Abstract
As a natural gas well ages, liquid loading is frequently encountered, accompanied by the tubing scaling and corrosion, leading to the decrease of gas production rate and many other side effects, which may in turn cease the gas production. Thus, to accurately predict liquid loading onset is of significant importance in gas wells for the sake of stable production. With years’ research and development in natural gas industry, the liquid loading onset prediction models prevail in the existing literature. Mainly based on the droplet falling back, liquid film adverse flow or energy mechanisms, the critical gas velocity or flow rate at the transition boundaries of flow regimes in gas wells can be calculated. However, a universally validated model, whether empirical or none-empirical, that is applicable to predict the onset of liquid loading in versatile gas wells conditions, e.g. horizontal, vertical and inclined, is still unavailable yet.

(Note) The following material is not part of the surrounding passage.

"symmetry": "B1", "area_percent_of_strongest": "<1", "kinetic_energy_and_motion": "N 42%, K 40%, C 16%; shifts CHN₂ groups"}, {"frequency_cm-1": 99, "symmetry": "A", "area_percent_of_strongest": 4, "kinetic_energy_and_motion": "K 78%, N 16%"}, {"frequency_cm-1": 101, "symmetry": "B3", "area_percent_of_strongest": "<1", "kinetic_energy_and_motion": "K 79%, N 15%"}, {"frequency_cm-1": 105, "symmetry": "B3", "area_percent_of_strongest": 2, "kinetic_energy_and_motion": "K 83%"}, {"frequency_cm-1": 115, "symmetry": "B1", "area_percent_of_strongest": "<1", "kinetic_energy_and_motion": "K 76%, N 21%"}, {"frequency_cm-1": 118, "symmetry": "B2", "area_percent_of_strongest": 2, "kinetic_energy_and_motion": "K 81%, N 16%"}, {"frequency_cm-1": 120, "symmetry": "B3", "area_percent_of_strongest": 11, "kinetic_energy_and_motion": "K 80%, N 18%"}, {"frequency_cm-1": 123, "symmetry": "A", "area_percent_of_strongest": 1, "kinetic_energy_and_motion": "K 85%"}, {"frequency_cm-1": 126, "symmetry": "B3", "area_percent_of_strongest": 4, "kinetic_energy_and_motion": "K 93%"}, {"frequency_cm-1": 130, "symmetry": "A", "area_percent_of_strongest": 18, "kinetic_energy_and_motion": "N 65%, K 20%; shifts CHN₂ groups"}, {"frequency_cm-1": 134, "symmetry": "B2", "area_percent_of_strongest": 3, "kinetic_energy_and_motion": "N 58%, K 39%"}, {"frequency_cm-1": 138, "symmetry": "B1", "area_percent_of_strongest": 8, "kinetic_energy_and_motion": "N 86%; turns CHN₂ groups"}, {"frequency_cm-1": 142, "symmetry": "B1", "area_percent_of_strongest": 2, "kinetic_energy_and_motion": "K 65%, N 31%"}, {"frequency_cm-1": 144, "symmetry": "B2", "area_percent_of_strongest": 5, "kinetic_energy_and_motion": "N 49%, K 48%"}, {"frequency_cm-1": 148, "symmetry": "B1", "area_percent_of_strongest": 1, "kinetic_energy_and_motion": "N 57%, K 34%"}, {"frequency_cm-1": 149, "symmetry": "B3", "area_percent_of_strongest": "<1", "kinetic_energy_and_motion": "N 67%, K 25%"}, {"frequency_cm-1": 152, "symmetry": "B2", "area_percent_of_strongest": "<1", "kinetic_energy_and_motion": "N 54%, K 34%"}, {"frequency_cm-1": 153, "symmetry": "B2", "area_percent_of_strongest": 1, "kinetic_energy_and_motion": "N 73%"}, {"frequency_cm-1": 154, "symmetry": "B3", "area_percent_of_strongest": "<1", "kinetic_energy_and_motion": "N 66%, C 20%; shifts CHN₂ groups"}, {"frequency_cm-1": 155, "symmetry": "A", "area_percent_of_strongest": 5, "kinetic_energy_and_motion": "N 58%, K 40%; turns CHN₂ groups"}, {"frequency_cm-1": 156, "symmetry": "B1", "area_percent_of_strongest": "<1", "kinetic_energy_and_motion": "N 58%, K 30%"}, {"frequency_cm-1": 157, "symmetry": "A", "area_percent_of_strongest": 3, "kinetic_energy_and_motion": "N 60%, K 34%"}, {"frequency_cm-1": 158, "symmetry": "B1", "area_percent_of_strongest": "<1", "kinetic_energy_and_motion": "N 46%, K 39%; shifts CHN₂ groups"}, {"frequency_cm-1": 160, "symmetry": "B2", "area_percent_of_strongest": "<1", "kinetic_energy_and_motion": "N 53%, K 35%"}, {"frequency_cm-1": 160, "symmetry": "B3", "area_percent_of_strongest": "<1", "kinetic_energy_and_motion": "N 72%, C 21%; shifts CHN₂ groups"}, {"frequency_cm-1": 172, "symmetry": "A", "area_percent_of_strongest": "<1", "kinetic_energy_and_motion": "N 55%, K 26%, C 18%; shifts CHN₂ groups"}, {"frequency_cm-1": 178, "symmetry": "B1", "area_percent_of_strongest": "<1", "kinetic_energy_and_motion": "K 48%, N 38%"}, {"frequency_cm-1": 179, "symmetry": "B2", "area_percent_of_strongest": 1, "kinetic_energy_and_motion": "K 49%, N 38%"}, {"frequency_cm-1": 179, "symmetry": "A", "area_percent_of_strongest": 3, "kinetic_energy_and_motion": "K 47%, N 36%, C 17%"}, {"frequency_cm-1": 180, "symmetry": "A", "area_percent_of_strongest": 2, "kinetic_energy_and_motion": "N 45%, K 37%, C 17%; shifts CHN₂ groups"}, {"frequency_cm-1": 180, "symmetry": "B2", "area_percent_of_strongest": 1, "kinetic_energy_and_motion": "K 49%, N 38%"}, {"frequency_cm-1": 181, "symmetry": "B3", "area_percent_of_strongest": "<1", "kinetic_energy_and_motion": "N 46%, K 39%"}, {"frequency_cm-1": 182, "symmetry": "B3", "area_percent_of_strongest": "<1", "kinetic_energy_and_motion": "K 47%, N 38%"}, {"frequency_cm-1": 183, "symmetry": "B1", "area_percent_of_strongest": 2, "kinetic_energy_and_motion": "K 49%, N 36%"}, {"frequency_cm-1": 194, "symmetry": "B3", "area_percent_of_strongest": "<1", "kinetic_energy_and_motion": "N 82%; turns CHN₂ groups"}, {"frequency_cm-1": 199, "symmetry": "B3", "area_percent_of_strongest": 2, "kinetic_energy_and_motion": "N 83%; turns CHN₂ groups"}, {"frequency_cm-1": 200, "symmetry": "B1", "area_percent_of_strongest": 3, "kinetic_energy_and_motion": "N 84%; turns CHN₂ groups"}, {"frequency_cm-1": 203, "symmetry": "B2", "area_percent_of_strongest": 1, "kinetic_energy_and_motion": "N 82%; turns CHN₂ groups"}, {"frequency_cm-1": 218, "symmetry": "B3", "area_percent_of_strongest": 7, "kinetic_energy_and_motion": "N 70%, C 23%; shifts CHN₂ groups"}, {"frequency_cm-1": 223, "symmetry": "A", "area_percent_of_strongest": 75, "kinetic_energy_and_motion": "N 88%; turns CHN₂ groups"}, {"frequency_cm-1": 224, "symmetry": "B3", "area_percent_of_strongest": "<1", "kinetic_energy_and_motion": "N 64%, C 26%; shifts CHN₂ groups"}, {"frequency_cm-1": 225, "symmetry": "B2", "area_percent_of_strongest": "<1", "kinetic_energy_and_motion": "N 71%, C 21%; shifts CHN₂ groups"}, {"frequency_cm-1": 227, "symmetry": "B1", "area_percent_of_strongest": "<1", "kinetic_energy_and_motion": "N 74%, C 19%; shifts CHN₂ groups"}, {"frequency_cm-1": 231, "symmetry": "B1", "area_percent_of_strongest": "<1", "kinetic_energy_and_motion": "N 87%; turns CHN₂ groups"}, {"frequency_cm-1": 234, "symmetry": "B2", "area_percent_of_strongest": "<1", "kinetic_energy_and_motion": "N 87%; turns CHN₂ groups"}, {"frequency_cm-1": 247, "symmetry": "A", "area_percent_of_strongest": 40, "kinetic_energy_and_motion": "N 92%; turns CHN₂ groups"}, {"frequency_cm-1": 584, "symmetry": "B1", "area_percent_of_strongest": "<1", "kinetic_energy_and_motion": "C 52%, H 26%, N 22%; bends CHN₂ groups"}, {"frequency_cm-1": 585, "symmetry": "A", "area_percent_of_strongest": 1, "kinetic_energy_and_motion": "C 54%, H 24%, N 22%; bends CHN₂ groups"}, {"frequency_cm-1": 588, "symmetry": "A", "area_percent_of_strongest": 2, "kinetic_energy_and_motion": "C 51%, H 27%, N 22%; bends CHN₂ groups"}, {"frequency_cm-1": 589, "symmetry": "B3", "area_percent_of_strongest": "<1", "kinetic_energy_and_motion": "C 57%, N 27%, H 16%; bends CHN₂ groups"}, {"frequency_cm-1": 590, "symmetry": "B2", "area_percent_of_strongest": "<1", "kinetic_energy_and_motion": "C 55%, H 23%, N 22%; bends CHN₂ groups"}, {"frequency_cm-1": 593, "symmetry": "B2", "area_percent_of_strongest": "<1", "kinetic_energy_and_motion": "C 57%, N 25%, H 18%; bends CHN₂ groups"}, {"frequency_cm-1": 594, "symmetry": "B1", "area_percent_of_strongest": "<1", "kinetic_energy_and_motion": "C 59%, N 25%, H 16%; bends CHN₂ groups"}, {"frequency_cm-1": 596, "symmetry": "B3", "area_percent_of_strongest": "<1", "kinetic_energy_and_motion": "C 58%, N 27%; bends CHN₂ groups"}, {"frequency_cm-1": 597, "symmetry": "A", "area_percent_of_strongest": 1, "kinetic_energy_and_motion": "C 59%, N 27%; bends CHN₂ groups"}, {"frequency_cm-1": 597, "symmetry": "B1", "area_percent_of_strongest": "<1", "kinetic_energy_and_motion": "C 59%, N 27%; bends CHN₂ groups"}, {"frequency_cm-1": 597, "symmetry": "B2", "area_percent_of_strongest": "<1", "kinetic_energy_and_motion": "C 60%, N 28%; bends CHN₂ groups"}, {"frequency_cm-1": 604, "symmetry": "A", "area_percent_of_strongest": 2, "kinetic_energy_and_motion": "C 59%, N 27%; bends CHN₂ groups"}, {"frequency_cm-1": 608, "symmetry": "B2", "area_percent_of_strongest": "<1", "kinetic_energy_and_motion": "C 60%, N 27%; bends CHN₂ groups"}, {"frequency_cm-1": 612, "symmetry": "B1", "area_percent_of_strongest": "<1", "kinetic_energy_and_motion": "C 60%, N 28%; bends CHN₂ groups"}, {"frequency_cm-1": 612, "symmetry": "B3", "area_percent_of_strongest": "<1", "kinetic_energy_and_motion": "C 61%, N 29%; bends CHN₂ groups"}, {"frequency_cm-1": 613, "symmetry": "B3", "area_percent_of_strongest": "<1", "kinetic_energy_and_motion": "C 60%, N 29%; bends CHN₂ groups"}, {"frequency_cm-1": 722, "symmetry": "A", "area_percent_of_strongest": 4, "kinetic_energy_and_motion": "H 72%, C 22%"}, {"frequency_cm-1": 723, "symmetry": "B1", "area_percent_of_strongest": "<1", "kinetic_energy_and_motion": "H 78%, C 17%; turns CHN₂ groups"}, {"frequency_cm-1": 724, "symmetry": "B2", "area_percent_of_strongest": "<1", "kinetic_energy_and_motion": "H 80%, C 16%; turns CHN₂ groups"}, {"frequency_cm-1": 730, "symmetry": "A", "area_percent_of_strongest": 2, "kinetic_energy_and_motion": "H 75%, C 19%; turns CHN₂ groups"}, {"frequency_cm-1": 732, "symmetry": "B1", "area_percent_of_strongest": "<1", "kinetic_energy_and_motion": "H 77%, C 18%; turns CHN₂ groups"}, {"frequency_cm-1": 733, "symmetry": "B3", "area_percent_of_strongest": "<1", "kinetic_energy_and_motion": "H 84%; turns CHN₂ groups"}, {"frequency_cm-1": 737, "symmetry": "B2", "area_percent_of_strongest": "<1", "kinetic_energy_and_motion": "H 78%, C 17%; turns CHN₂ groups"}, {"frequency_cm-1": 738, "symmetry": "B3", "area_percent_of_strongest": "<1", "kinetic_energy_and_motion": "H 86%; turns CHN₂ groups"}, {"frequency_cm-1": 1076, "symmetry": "A", "area_percent_of_strongest": 16, "kinetic_energy_and_motion": "H 77%; bends CHN₂ groups"}, {"frequency_cm-1": 1077, "symmetry": "B2", "area_percent_of_strongest": "<1", "kinetic_energy_and_motion": "H 77%; bends CHN₂ groups"}, {"frequency_cm-1": 1096, "symmetry": "B1", "area_percent_of_strongest": "<1", "kinetic_energy_and_motion": "H 79%; bends CHN₂ groups"}, {"frequency_cm-1": 1103, "symmetry": "A", "area_percent_of_strongest": 25, "kinetic_energy_and_motion": "H 79%; bends CHN₂ groups"}, {"frequency_cm-1": 1111, "symmetry": "B3", "area_percent_of_strongest": "<1", "kinetic_energy_and_motion": "H 80%; bends CHN₂ groups"}, {"frequency_cm-1": 1120, "symmetry": "B1", "area_percent_of_strongest": 1, "kinetic_energy_and_motion": "H 80%; bends CHN₂ groups"}, {"frequency_cm-1": 1133, "symmetry": "B3", "area_percent_of_strongest": "<1", "kinetic_energy_and_motion": "H 80%; bends CHN₂ groups"}, {"frequency_cm-1": 1133, "symmetry": "B2", "area_percent_of_strongest": 2, "kinetic_energy_and_motion": "H 81%; bends CHN₂ groups"}, {"frequency_cm-1": 1230, "symmetry": "B3", "area_percent_of_strongest": "<1", "kinetic_energy_and_motion": "N 94%; stretches C–N"}, {"frequency_cm-1": 1231, "symmetry": "B3", "area_percent_of_strongest": "<1", "kinetic_energy_and_motion": "N 95%; stretches C–N"}, {"frequency_cm-1": 1232, "symmetry": "B2", "area_percent_of_strongest": 1, "kinetic_energy_and_motion": "N 95%; stretches C–N"}, {"frequency_cm-1": 1233, "symmetry": "B1", "area_percent_of_strongest": 2, "kinetic_energy_and_motion": "N 95%; stretches C–N"}, {"frequency_cm-1": 1242, "symmetry": "A", "area_percent_of_strongest": 31, "kinetic_energy_and_motion": "N 93%; stretches C–N"}, {"frequency_cm-1": 1242, "symmetry": "A", "area_percent_of_strongest": 17, "kinetic_energy_and_motion": "N 94%; stretches C–N"}, {"frequency_cm-1": 1243, "symmetry": "B2", "area_percent_of_strongest": "<1", "kinetic_energy_and_motion": "N 94%; stretches C–N"}, {"frequency_cm-1": 1243, "symmetry": "B1", "area_percent_of_strongest": "<1", "kinetic_energy_and_motion": "N 93%; stretches C–N"}, {"frequency_cm-1": 2123, "symmetry": "A", "area_percent_of_strongest": 26, "kinetic_energy_and_motion": "C 68%, N 31%; stretches C–N"}, {"frequency_cm-1": 2126, "symmetry": "A", "area_percent_of_strongest": 21, "kinetic_energy_and_motion": "C 68%, N 31%; stretches C–N"}, {"frequency_cm-1": 2134, "symmetry": "B2", "area_percent_of_strongest": "<1", "kinetic_energy_and_motion": "C 68%, N 31%; stretches C–N"}, {"frequency_cm-1": 2138, "symmetry": "B1", "area_percent_of_strongest": "<1", "kinetic_energy_and_motion": "C 68%, N 31%; stretches C–N"}, {"frequency_cm-1": 2148, "symmetry": "B3", "area_percent_of_strongest": "<1", "kinetic_energy_and_motion": "C 68%, N 31%; stretches C–N"}, {"frequency_cm-1": 2162, "symmetry": "B3", "area_percent_of_strongest": "<1", "kinetic_energy_and_motion": "C 68%, N 31%; stretches C–N"}, {"frequency_cm-1": 2176, "symmetry": "B1", "area_percent_of_strongest": 1, "kinetic_energy_and_motion": "C 68%, N 31%; stretches C–N"}, {"frequency_cm-1": 2181, "symmetry": "B2", "area_percent_of_strongest": 2, "kinetic_energy_and_motion": "C 68%, N 31%; stretches C–N"}, {"frequency_cm-1": 3265, "symmetry": "A", "area_percent_of_strongest":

In this paper, a complete literature review and investigation of these existing liquid loading onset prediction models were conducted. The detailed information of more than 600 gas wells, including well geometries, gas properties, operation conditions etc., from different gas fields was obtained. Then, the validity of various liquid loading onset prediction models can be evaluated by a novel model ranking approach. To fully account for the effects of gas well properties (including but not limited to production, wellhead pressure, pipe diameter) to the model prediction accuracy, the proposed method in this paper employs data clustering and normalization techniques, as well as the statistical relative error analysis, to rank and select the best suitable model for each specific gas well. An extensive comparison and verification of the ranking approach indicates that the proposed method provides a good reference for the rational production allocation and stable production of gas wells.